**Excerpted text:**
Email Lew at lewboyd@coastal181.com


 
Ronnie Bouchard – Master Winston Cup Performer
and auto dealership magnate. (Dick Berggren Photo)


9/25/12

FAST FITCHBURGERS

On Saturday, September 15, popular Fitchburg, Mass., resident and New England Auto Racing Hall of Famer Ron Bouchard held a cookout for the racing community at his pristine new auto dealership in nearby Lancaster. It was a warm, friendly event with lively discourse about our sport, past and present.

One of the most curious threads of discussion was about Ron’s hometown itself. That moon over Fitchburg, a small city an hour west of Boston, must be a rare one – the one that shines on those special places that grow great race car drivers.

The roster of Fast Fitchburgers goes on and on, with no sign of slowing. There are the Bouchard Brothers, Ron and Kenny, both Winston Cup stars; Ray Hill; Reino “the Flying Finn” Tulonen; top-flight midgeteer Ray Burke; Frank Michaelson; Pete Fiandaca; Tinker Progin; Al Becker; and Jean Michaud, just to name a few. Each towed back to Fitchburg a trove of tales from wheelin’ down the exhaust circuit.

Ron Bouchard himself was a natural, born in the right setting – a championship racing family. He won his very first outing at age 14 in Brookline, New Hampshire. By the end of the seventies, he had notched north of 200 modified victories. He ran for luminaries such as Marvin Rifchen, Lenny Boehler, and Bob Johnson.

In 1981 he became one of the very first Northerners to campaign seriously in Winston Cup, running 160 events. In just his 11th appearance, he snatched the Talladega 500.

Ron wears one big ol’ grin when he tells about the 1986 Daytona 500 aboard Mike Curb’s Valvoline hunchback Pontiac. “We still had a ways to go and a pit stop but we were running strong – about fifth. I radioed in to Mike Beam that the throttle was stuck wide open. He said to bring it in, but I said no way. He asked how in the hell were we going to pit. I told him I’d come in, shut it down, jam on the brakes. Then I’d put it in gear, they’d push me a little, I’d snap it on, and then speed shift through the gears. We did it and got a good finish, but Mike was just shaking his head!”

**What is expected:** From the text about Ron Bouchard and Fitchburg's race car drivers, list every person named as one of the "luminaries" he ran for.

**Dataset excerpt:**

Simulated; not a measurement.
{"formula": "La7Pt5", "space_group": "C2/m", "property": "electric field gradients and quadrupole couplings", "method": {"name": "r²SCAN", "program": "our DFT code", "known_error": "In our tests on 74 crystals, 83 quadrupole couplings of various elements lay typically 10% from the measured ones, and within 25% four times in five, though small ones can be far off."}, "notes": ["The gradients are for atoms at rest. Vzz is the tensor's principal value of largest size. A coupling is the size of eQVzz/h, for the isotope's tabulated quadrupole moment Q (Stone, IAEA, INDC(NDS)-0833, 2021). A site's number counts its element's sites in the structure's order. The gradients are calculated with harder PAW data than usual, which can change the gradients at elements other than Pt by about a tenth.", "Spin–orbit coupling is left out, which can move the gradients at and beside Pt. In our tests it moved some heavy elements' by next to nothing, and Bi's in Bi₂Se₃ by over half."], "caution": "Some of these results are doubtful; see the notes after them.", "structure": {"cell": {"a": 13.989, "b": 4.129, "c": 12.743, "beta": 104.24}, "sites": [["La", "2a", 0, 0, 0], ["La", "4i", 0.1554, 0, 0.5519], ["La", "4i", 0.24, 0, 0.8591], ["La", "4i", 0.4568, 0, 0.7155], ["Pt", "2d", 0, 0.5, 0.5], ["Pt", "4i", 0.1974, 0, 0.3188], ["Pt", "4i", 0.384, 0, 0.0758]], "relaxed_in": "r²SCAN", "starting_structure": "a calculated one from the Alexandria database"}, "values": {"sites": {"La1": {"Vzz_1e21_V_per_m2": 8.39, "asymmetry": 0.04, "isotope": "139La", "quadrupole_coupling_size_MHz": 41.8, "highest_NQR_line_MHz": 8.96}, "La2": {"Vzz_1e21_V_per_m2": 6.82, "asymmetry": 0.29, "isotope": "139La", "quadrupole_coupling_size_MHz": 34.0, "highest_NQR_line_MHz": 7.22}, "La3": {"Vzz_1e21_V_per_m2": 5.16, "asymmetry": 0.45, "isotope": "139La", "quadrupole_coupling_size_MHz": 25.7, "highest_NQR_line_MHz": 5.4}, "La4": {"Vzz_1e21_V_per_m2": -6.66, "asymmetry": 0.21, "isotope": "139La", "quadrupole_coupling_size_MHz": 33.2, "highest_NQR_line_MHz": 7.07}}}, "ground_state": {"method": "r²SCAN", "program": "our DFT code", "energy_above_hull_meV_per_atom": 20, "magnetic_order": "none"}, "notes_on_the_results": {"notes": ["By Löwdin's projections, Pt1's d orbitals hold 8.98 electrons, and dxy + dx²−y² − (dxz + dyz)/2 − dz² is +0.03, with z along the axis of Vzz; Pt2's d orbitals hold 9.00 electrons, and dxy + dx²−y² − (dxz + dyz)/2 − dz² is −0.02, with z along the axis of Vzz; Pt3's d orbitals hold 8.97 electrons, and dxy + dx²−y² − (dxz + dyz)/2 − dz² is +0.01, with z along the axis of Vzz. These counts move charge from anions to cations, so they compare only between sites with like neighbours, and to about 0.03 electron. A positive imbalance makes Vzz more positive, but uneven p orbitals, which aren't counted, often outweigh it.", "The gradient at Pt1, Pt2 and Pt3 is what is left of large parts that cancel. In our repeats of gradients over 0.3 × 10²¹ V/m² that passed our other checks, our DFT code's and VASP's sizes differed by over a quarter at 3 of 36 sites of Pd and 12 of 55 of Pt.", "At La1, La2, La3 and La4, a coarser mesh of k-points may change the gradient by up to a quarter, or by 0.04 × 10²¹ V/m² where it is small."]}, "run_times": {"this_property": ["Our DFT code, r²SCAN single point with electric field gradients, 2 runs (12 atoms, 800 eV cutoff): 50 s (240 k-points) and 1.7 min (576 k-points) on 16 vCPUs (AMD EPYC).", "Our DFT code, r²SCAN single point (12 atoms, 240 k-points): 23 s on 16 vCPUs (AMD EPYC).", "Together these used 46 vCPU-minutes."]}}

**Task response:** Marvin Rifchen, Lenny Boehler, Bob Johnson